Beginning with the line below that contains "z<sub>max</sub> − z<sub>min</sub>" and ending with the line that contains "orthorhombic GaAl4PAs4 in", copy every line exactly. Copy nothing else.

Saved entries:
------------------------------
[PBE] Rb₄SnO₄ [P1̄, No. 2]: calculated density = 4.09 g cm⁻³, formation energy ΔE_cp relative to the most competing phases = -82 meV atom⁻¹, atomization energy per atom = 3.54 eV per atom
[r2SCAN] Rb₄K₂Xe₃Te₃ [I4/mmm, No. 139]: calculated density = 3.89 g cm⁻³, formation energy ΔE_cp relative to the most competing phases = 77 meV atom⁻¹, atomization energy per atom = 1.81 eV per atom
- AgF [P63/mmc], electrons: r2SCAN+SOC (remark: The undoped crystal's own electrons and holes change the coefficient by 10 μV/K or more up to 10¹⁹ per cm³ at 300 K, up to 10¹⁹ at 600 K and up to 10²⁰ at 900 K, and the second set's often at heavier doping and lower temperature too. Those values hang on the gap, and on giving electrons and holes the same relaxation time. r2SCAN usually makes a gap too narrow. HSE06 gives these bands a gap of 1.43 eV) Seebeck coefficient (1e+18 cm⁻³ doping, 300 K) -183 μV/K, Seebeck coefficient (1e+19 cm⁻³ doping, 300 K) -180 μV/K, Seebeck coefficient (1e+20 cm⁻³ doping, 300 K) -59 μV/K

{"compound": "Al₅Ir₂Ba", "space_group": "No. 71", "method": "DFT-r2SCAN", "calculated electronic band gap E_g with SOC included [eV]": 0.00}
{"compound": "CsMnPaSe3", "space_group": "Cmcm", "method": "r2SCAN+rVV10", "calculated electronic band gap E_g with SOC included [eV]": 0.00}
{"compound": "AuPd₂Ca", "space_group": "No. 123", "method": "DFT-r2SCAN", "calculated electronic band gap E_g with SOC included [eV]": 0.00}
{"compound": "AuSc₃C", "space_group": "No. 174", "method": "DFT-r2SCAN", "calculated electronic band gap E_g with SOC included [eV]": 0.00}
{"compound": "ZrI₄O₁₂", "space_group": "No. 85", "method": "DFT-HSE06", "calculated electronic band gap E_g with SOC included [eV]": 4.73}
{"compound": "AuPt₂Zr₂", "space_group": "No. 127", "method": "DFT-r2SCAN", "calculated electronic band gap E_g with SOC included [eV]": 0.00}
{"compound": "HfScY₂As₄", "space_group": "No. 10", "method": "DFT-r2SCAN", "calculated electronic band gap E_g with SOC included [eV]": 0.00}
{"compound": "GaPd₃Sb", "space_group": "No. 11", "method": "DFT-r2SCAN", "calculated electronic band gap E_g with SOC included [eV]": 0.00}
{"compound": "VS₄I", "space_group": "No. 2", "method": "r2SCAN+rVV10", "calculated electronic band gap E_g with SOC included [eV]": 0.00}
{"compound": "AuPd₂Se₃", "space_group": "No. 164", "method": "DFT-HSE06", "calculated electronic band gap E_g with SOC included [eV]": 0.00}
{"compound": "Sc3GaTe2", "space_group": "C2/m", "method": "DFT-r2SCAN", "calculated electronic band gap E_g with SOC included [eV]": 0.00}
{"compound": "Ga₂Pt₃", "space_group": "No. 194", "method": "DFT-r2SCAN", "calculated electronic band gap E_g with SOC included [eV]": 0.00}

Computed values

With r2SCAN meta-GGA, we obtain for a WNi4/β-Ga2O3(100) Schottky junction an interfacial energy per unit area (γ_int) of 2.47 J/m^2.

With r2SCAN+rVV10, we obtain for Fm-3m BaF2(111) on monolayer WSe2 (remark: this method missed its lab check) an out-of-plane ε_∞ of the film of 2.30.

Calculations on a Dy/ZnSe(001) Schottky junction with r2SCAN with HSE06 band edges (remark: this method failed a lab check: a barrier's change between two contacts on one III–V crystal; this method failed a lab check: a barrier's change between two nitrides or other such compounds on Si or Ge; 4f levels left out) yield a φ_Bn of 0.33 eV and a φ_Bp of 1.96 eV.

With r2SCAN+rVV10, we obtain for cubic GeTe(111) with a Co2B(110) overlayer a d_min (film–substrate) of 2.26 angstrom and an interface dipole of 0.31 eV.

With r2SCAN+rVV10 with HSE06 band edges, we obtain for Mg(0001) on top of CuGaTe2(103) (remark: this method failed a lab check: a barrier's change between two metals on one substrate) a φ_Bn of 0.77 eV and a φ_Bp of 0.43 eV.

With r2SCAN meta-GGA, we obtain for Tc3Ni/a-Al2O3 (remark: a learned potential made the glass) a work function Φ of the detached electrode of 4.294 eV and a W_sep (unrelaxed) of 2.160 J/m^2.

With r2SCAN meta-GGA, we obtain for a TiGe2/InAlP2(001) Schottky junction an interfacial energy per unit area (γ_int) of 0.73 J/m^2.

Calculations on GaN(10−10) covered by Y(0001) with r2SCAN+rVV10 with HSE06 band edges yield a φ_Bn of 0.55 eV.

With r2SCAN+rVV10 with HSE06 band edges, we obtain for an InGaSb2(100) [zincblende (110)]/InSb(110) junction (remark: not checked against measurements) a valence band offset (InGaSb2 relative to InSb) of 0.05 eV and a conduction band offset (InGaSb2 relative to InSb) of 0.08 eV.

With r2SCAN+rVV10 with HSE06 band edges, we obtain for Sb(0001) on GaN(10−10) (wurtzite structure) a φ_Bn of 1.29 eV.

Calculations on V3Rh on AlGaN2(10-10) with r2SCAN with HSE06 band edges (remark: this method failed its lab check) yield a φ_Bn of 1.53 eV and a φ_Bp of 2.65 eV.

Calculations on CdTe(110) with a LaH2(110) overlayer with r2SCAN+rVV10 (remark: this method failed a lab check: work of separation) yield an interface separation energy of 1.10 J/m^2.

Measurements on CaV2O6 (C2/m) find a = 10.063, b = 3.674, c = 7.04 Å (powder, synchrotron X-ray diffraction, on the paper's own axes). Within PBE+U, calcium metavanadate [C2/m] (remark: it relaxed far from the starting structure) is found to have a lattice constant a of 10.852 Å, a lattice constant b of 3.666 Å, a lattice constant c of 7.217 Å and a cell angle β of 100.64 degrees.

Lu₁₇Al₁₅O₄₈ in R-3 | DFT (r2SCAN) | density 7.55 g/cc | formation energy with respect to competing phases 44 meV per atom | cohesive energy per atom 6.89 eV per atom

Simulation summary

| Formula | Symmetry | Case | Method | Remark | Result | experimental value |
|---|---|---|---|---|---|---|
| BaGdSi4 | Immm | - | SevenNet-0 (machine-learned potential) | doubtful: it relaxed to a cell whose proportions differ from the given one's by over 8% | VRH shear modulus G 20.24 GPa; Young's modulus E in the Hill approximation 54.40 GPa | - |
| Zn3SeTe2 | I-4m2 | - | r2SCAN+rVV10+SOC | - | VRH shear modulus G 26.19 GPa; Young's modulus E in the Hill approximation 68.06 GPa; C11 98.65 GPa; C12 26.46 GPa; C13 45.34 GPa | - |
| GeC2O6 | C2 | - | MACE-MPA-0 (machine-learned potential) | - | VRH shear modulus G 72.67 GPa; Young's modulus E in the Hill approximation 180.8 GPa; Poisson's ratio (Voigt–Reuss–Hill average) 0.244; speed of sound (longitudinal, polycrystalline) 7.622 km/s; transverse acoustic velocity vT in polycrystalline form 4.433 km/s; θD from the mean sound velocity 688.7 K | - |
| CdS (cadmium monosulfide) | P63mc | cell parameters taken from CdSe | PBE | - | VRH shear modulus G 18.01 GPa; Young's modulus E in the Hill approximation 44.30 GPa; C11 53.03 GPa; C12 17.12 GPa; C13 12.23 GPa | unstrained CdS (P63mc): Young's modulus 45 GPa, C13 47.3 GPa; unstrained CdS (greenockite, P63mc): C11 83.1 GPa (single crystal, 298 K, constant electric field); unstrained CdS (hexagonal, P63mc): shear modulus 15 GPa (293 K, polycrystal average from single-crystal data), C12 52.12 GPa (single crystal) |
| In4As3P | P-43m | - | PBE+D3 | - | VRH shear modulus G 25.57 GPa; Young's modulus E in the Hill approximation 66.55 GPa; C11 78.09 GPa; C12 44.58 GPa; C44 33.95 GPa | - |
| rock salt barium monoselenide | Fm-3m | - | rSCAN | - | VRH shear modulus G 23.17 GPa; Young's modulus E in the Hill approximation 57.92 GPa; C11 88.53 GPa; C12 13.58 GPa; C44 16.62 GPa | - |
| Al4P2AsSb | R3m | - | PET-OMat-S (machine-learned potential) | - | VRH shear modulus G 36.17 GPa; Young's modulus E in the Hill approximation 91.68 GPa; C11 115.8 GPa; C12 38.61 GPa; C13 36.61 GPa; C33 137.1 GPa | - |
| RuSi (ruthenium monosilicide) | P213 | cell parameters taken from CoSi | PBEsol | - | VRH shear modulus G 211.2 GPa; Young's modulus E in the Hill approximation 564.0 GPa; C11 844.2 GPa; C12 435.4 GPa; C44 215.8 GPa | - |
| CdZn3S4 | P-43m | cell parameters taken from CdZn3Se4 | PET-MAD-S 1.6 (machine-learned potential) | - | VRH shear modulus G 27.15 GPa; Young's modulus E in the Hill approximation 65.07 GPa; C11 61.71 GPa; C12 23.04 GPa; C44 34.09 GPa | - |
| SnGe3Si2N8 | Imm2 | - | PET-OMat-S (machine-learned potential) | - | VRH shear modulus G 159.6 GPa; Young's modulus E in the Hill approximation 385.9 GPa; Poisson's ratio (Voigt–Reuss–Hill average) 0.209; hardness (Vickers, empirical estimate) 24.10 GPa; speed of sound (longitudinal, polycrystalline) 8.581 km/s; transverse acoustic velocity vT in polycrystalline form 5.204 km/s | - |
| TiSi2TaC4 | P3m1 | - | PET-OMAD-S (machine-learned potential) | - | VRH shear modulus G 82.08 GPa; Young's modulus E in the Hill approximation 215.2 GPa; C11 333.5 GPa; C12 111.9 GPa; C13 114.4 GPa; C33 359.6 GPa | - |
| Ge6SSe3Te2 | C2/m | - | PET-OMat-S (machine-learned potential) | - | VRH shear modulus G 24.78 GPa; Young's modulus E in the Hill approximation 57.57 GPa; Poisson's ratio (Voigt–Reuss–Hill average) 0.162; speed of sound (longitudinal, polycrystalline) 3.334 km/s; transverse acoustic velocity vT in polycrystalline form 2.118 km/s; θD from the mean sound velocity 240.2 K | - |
------------------------------
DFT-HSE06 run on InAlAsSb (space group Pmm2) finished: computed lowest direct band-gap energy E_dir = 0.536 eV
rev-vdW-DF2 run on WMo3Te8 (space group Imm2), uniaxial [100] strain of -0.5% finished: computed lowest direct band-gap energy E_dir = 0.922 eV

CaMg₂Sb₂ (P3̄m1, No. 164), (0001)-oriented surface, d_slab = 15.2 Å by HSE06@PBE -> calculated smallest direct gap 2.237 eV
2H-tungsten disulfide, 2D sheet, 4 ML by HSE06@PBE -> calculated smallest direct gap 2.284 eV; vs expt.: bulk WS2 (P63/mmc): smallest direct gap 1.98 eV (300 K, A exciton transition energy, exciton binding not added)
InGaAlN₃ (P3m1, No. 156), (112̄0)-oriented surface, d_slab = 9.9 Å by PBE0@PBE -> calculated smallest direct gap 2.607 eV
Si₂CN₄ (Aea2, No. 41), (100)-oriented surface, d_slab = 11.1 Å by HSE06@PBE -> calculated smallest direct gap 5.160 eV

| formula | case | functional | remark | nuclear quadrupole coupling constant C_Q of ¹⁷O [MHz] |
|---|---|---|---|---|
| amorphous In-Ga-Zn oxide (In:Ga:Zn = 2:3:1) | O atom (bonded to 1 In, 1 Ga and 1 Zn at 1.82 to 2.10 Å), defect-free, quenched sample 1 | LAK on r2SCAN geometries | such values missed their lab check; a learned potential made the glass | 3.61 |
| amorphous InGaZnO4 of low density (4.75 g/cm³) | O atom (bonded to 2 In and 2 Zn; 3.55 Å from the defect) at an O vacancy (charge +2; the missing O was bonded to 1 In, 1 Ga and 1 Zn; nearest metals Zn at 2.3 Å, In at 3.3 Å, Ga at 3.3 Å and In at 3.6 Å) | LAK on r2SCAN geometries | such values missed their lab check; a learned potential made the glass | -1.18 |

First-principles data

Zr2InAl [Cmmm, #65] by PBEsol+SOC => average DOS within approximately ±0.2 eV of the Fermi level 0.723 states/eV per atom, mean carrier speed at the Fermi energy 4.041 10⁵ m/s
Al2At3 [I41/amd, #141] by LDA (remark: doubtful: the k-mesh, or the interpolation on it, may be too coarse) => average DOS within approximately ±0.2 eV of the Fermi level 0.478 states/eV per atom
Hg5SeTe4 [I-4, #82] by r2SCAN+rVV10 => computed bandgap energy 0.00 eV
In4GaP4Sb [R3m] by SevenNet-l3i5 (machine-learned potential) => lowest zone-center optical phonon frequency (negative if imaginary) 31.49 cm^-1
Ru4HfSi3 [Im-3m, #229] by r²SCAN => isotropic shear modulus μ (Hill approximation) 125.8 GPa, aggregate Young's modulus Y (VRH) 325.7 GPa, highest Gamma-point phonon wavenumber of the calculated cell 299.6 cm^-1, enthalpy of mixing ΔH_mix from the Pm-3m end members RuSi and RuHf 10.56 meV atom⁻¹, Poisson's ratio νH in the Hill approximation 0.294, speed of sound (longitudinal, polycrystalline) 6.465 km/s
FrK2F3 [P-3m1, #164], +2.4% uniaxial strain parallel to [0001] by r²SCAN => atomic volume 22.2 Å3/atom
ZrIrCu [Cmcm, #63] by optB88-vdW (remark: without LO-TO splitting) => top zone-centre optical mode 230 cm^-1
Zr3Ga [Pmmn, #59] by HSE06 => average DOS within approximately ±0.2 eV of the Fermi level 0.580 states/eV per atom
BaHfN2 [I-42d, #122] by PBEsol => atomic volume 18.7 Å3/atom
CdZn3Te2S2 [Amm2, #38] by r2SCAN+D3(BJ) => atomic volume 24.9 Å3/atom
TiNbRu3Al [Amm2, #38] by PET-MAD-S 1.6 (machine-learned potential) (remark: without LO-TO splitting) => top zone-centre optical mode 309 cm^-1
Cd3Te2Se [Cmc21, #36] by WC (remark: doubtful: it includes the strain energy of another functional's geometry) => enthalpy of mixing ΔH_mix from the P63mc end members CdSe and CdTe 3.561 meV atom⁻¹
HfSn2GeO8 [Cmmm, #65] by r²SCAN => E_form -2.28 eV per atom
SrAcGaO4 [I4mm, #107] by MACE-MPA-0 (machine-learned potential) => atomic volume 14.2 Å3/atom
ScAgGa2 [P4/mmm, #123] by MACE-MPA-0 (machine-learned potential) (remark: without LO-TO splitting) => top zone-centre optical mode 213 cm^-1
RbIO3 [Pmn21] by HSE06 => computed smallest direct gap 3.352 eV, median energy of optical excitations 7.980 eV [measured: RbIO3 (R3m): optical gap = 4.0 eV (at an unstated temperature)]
------------------------------
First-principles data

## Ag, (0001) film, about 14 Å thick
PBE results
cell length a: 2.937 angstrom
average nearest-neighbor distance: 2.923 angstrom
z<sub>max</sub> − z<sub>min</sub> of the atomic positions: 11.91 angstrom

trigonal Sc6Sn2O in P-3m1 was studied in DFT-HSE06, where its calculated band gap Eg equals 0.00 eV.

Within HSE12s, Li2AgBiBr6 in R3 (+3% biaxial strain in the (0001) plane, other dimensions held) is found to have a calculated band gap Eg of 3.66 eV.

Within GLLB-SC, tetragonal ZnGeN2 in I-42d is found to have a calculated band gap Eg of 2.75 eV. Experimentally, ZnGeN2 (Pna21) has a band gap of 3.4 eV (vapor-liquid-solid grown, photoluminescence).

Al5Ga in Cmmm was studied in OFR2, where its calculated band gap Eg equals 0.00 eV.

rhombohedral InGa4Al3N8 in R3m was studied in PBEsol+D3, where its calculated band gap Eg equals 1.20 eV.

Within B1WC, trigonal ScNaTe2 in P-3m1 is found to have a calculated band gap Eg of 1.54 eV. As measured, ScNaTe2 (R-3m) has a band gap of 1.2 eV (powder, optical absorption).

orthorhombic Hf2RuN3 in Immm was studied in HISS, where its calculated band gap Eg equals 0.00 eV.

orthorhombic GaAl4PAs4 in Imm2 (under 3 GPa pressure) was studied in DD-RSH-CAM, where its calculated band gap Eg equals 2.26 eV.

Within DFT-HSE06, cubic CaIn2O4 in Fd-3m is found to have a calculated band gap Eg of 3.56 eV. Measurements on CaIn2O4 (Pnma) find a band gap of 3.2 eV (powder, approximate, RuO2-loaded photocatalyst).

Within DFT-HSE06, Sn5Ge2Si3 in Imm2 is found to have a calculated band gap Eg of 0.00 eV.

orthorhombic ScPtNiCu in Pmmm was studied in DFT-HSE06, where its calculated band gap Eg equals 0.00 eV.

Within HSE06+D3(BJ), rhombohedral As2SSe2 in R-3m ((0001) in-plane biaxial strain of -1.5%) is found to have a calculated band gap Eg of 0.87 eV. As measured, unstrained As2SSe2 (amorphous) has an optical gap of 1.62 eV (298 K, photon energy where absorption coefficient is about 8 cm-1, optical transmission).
------------------------------
Output of the exercise
z<sub>max</sub> − z<sub>min</sub> of the atomic positions: 11.91 angstrom

trigonal Sc6Sn2O in P-3m1 was studied in DFT-HSE06, where its calculated band gap Eg equals 0.00 eV.

Within HSE12s, Li2AgBiBr6 in R3 (+3% biaxial strain in the (0001) plane, other dimensions held) is found to have a calculated band gap Eg of 3.66 eV.

Within GLLB-SC, tetragonal ZnGeN2 in I-42d is found to have a calculated band gap Eg of 2.75 eV. Experimentally, ZnGeN2 (Pna21) has a band gap of 3.4 eV (vapor-liquid-solid grown, photoluminescence).

Al5Ga in Cmmm was studied in OFR2, where its calculated band gap Eg equals 0.00 eV.

rhombohedral InGa4Al3N8 in R3m was studied in PBEsol+D3, where its calculated band gap Eg equals 1.20 eV.

Within B1WC, trigonal ScNaTe2 in P-3m1 is found to have a calculated band gap Eg of 1.54 eV. As measured, ScNaTe2 (R-3m) has a band gap of 1.2 eV (powder, optical absorption).

orthorhombic Hf2RuN3 in Immm was studied in HISS, where its calculated band gap Eg equals 0.00 eV.

orthorhombic GaAl4PAs4 in Imm2 (under 3 GPa pressure) was studied in DD-RSH-CAM, where its calculated band gap Eg equals 2.26 eV.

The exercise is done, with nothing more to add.